James is urging them on to maturity.
What if the only commands you had were “Love the Lord your God” and “Love your neighbor as yourself.” Would those two commands alone be enough to fulfill what James has just told them? YES! Jesus said that these two commands sum up all the law and the prophets. The things that James has just mentioned, which they are struggling with, are things that, if they would remember Love, would be taken care of.
When Jesus was asked by a lawyer “who is my neighbor?”, Jesus spoke the parable of the good Samaritan. At the end, he asked the lawyer ‘who was neighbor’ to man in need. Guess what? The lawyer got the answer right! He already knew and now knew that he knew. Jesus simply said “go and do likewise”
It is right to confront a person who offends you to make peace, it is right to help someone who you have the ability to help and it is also right to not help someone who you can’t. It is right as a preacher to spend time visiting families and studying with the lost or saved, but it is also right to raise your own family. It is right to plan and count the cost of a venture but it is also right to include the Lord in your plans “If the Lord wills”. It is right to do right. It is right to live like Jesus did.

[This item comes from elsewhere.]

Predictions of a model fitted to DFT for possibly hypothetical materials (not simulated directly):

We ran ML-DFT (r2SCAN) on Cu1 Ga1 P4 Si2 (space group I-4) and found that its electronic dielectric permittivity ε_el (r2SCAN meta-GGA) is 11.1.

Sometimes it is hard. I think a lot of people wrestle with ‘the right thing to do’. They know there is a right thing but they are not sure what it is. If you lack wisdom, ask God, James said. Have you ever been asked by someone “what is Gossip?” It is one of those things that seem to elude people. However, there is a right, there is a wrong. Do what is right.
Let me close with a question: What is your definition of Gossip? How do you define it? When do you know you or others are engaging in it? How do you stop them or yourselves from doing so?